### WHAT THE TASK REQUIRES
According to the text on stubbing PCI devices in unRAID, who found a good use case for NIC assignment with pfsense?

### DOCUMENT TEXT
----
PS: little code to find in which pci bus is unRAID's usb drive:

 

udevadm info -q path -n /dev/disk/by-label/UNRAID |grep -Po '0000:\K\w{2}:\w{2}\.\w{1}'

The logic work is partly done (which is why I have this method documented).  We have a few concepts as to how we would want to implement this, but the first question was, what's the use case? If its just pfSense, we could implement a VM template that let's the user specify this just in that template. If there are others, we may wish to implement a management tool for PCI Devices in general, but some PCI devices should never be stubbed such as DRAM controllers, root ports, and other general purpose devices. This would then take time for discovery and filtering.

 

Graphics and sound were logical first choices as unRAID OS didn't need them to operate...ever.  But as for other PCI devices, what would be the point?  "Just to do it" doesn't put this as a high priority feature. Archedraft found a good use case for NIC assignment with pfsense because of the fact that it doesn't have good support for VirtIO in the guest kernel. But beyond that, are there other viable use cases?

 

For USB, I could see this being valuable, but we are still testing and validating.  Need a way to determine which USB controller is in use by the boot device and prevent it from being stubbed. Otherwise you could get in a nasty situation where the boot process would keep crashing until you ejected the flash and manually edited your syslinux.cfg from another device to remove the stub (not ok to let that happen).  EDIT:  will test with your code provided to see if that gives us consistent results on various setups. Thanks!!

 

For storage, we also would need to understand the use cases for passing through an entire controller to a VM and what impact to other host storage performance that could have. Especially when another method could be to pass through just the block storage devices you want without passing through the entire controller.
----
### DATA UNDER STUDY

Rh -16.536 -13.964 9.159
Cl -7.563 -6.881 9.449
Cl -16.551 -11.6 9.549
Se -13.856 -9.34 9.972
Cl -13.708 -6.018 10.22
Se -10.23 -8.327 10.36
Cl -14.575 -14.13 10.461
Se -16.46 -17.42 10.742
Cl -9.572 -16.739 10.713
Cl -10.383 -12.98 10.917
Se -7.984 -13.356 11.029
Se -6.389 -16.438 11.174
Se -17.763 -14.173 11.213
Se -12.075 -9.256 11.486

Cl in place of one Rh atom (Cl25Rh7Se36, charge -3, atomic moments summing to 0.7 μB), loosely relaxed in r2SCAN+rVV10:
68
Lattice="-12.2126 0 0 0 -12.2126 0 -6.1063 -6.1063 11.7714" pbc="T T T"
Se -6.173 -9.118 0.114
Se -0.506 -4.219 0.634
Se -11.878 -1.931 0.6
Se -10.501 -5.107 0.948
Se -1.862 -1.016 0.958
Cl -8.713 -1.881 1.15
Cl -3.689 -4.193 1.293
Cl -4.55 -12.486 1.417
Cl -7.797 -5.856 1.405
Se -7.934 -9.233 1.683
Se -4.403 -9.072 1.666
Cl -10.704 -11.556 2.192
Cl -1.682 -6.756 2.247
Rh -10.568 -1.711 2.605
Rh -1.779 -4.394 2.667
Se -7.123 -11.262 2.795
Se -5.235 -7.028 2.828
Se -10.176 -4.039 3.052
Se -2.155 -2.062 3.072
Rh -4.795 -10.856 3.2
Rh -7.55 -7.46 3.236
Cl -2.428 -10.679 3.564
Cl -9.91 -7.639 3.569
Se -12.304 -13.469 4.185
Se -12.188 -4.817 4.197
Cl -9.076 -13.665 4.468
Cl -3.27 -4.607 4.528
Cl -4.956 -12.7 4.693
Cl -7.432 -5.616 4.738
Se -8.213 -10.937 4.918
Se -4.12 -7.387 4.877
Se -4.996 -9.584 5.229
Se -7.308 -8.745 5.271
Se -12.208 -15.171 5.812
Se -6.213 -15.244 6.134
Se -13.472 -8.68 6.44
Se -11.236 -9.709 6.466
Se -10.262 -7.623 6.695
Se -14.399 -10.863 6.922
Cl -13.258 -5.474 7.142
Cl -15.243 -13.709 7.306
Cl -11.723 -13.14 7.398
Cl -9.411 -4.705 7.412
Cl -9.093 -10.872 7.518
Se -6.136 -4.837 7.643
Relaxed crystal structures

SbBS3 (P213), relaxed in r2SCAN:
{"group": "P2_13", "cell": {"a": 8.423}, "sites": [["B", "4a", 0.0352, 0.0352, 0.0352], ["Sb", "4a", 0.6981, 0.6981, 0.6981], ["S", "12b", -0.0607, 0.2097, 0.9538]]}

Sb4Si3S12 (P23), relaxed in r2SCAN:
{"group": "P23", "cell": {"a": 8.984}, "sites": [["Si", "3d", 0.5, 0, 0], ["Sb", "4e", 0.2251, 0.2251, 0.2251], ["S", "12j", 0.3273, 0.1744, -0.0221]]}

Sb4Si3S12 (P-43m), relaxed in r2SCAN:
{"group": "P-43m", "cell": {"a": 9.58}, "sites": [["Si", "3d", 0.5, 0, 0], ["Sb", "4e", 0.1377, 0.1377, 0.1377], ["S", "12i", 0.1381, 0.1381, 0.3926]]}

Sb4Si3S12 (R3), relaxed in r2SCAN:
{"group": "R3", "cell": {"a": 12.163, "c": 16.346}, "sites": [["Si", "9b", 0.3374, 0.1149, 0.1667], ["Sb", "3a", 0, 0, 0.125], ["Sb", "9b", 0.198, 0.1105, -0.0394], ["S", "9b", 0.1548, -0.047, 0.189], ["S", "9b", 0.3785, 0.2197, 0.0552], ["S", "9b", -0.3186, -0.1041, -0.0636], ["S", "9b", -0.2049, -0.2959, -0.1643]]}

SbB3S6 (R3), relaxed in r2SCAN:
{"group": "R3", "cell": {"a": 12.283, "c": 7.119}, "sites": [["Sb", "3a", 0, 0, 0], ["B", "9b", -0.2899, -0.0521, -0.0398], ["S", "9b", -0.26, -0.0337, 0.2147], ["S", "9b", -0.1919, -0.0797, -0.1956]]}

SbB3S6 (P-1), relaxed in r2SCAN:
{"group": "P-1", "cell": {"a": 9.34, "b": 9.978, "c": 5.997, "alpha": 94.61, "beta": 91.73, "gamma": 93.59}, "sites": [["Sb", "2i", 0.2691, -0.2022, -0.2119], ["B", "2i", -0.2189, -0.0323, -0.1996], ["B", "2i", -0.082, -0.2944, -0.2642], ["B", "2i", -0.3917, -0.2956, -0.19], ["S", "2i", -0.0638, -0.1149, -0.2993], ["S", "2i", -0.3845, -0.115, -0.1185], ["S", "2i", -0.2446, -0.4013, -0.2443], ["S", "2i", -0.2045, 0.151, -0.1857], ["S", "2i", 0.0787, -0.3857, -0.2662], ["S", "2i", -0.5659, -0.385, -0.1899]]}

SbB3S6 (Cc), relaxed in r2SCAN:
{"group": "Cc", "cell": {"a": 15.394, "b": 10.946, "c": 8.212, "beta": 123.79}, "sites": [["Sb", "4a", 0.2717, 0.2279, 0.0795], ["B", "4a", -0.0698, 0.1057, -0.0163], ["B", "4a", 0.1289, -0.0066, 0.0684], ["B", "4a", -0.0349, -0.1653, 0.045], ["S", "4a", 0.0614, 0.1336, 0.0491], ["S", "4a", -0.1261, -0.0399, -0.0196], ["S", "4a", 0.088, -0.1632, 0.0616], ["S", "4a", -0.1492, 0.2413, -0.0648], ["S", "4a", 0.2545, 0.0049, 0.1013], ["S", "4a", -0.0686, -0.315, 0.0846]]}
----
### TASK RESPONSE
Archedraft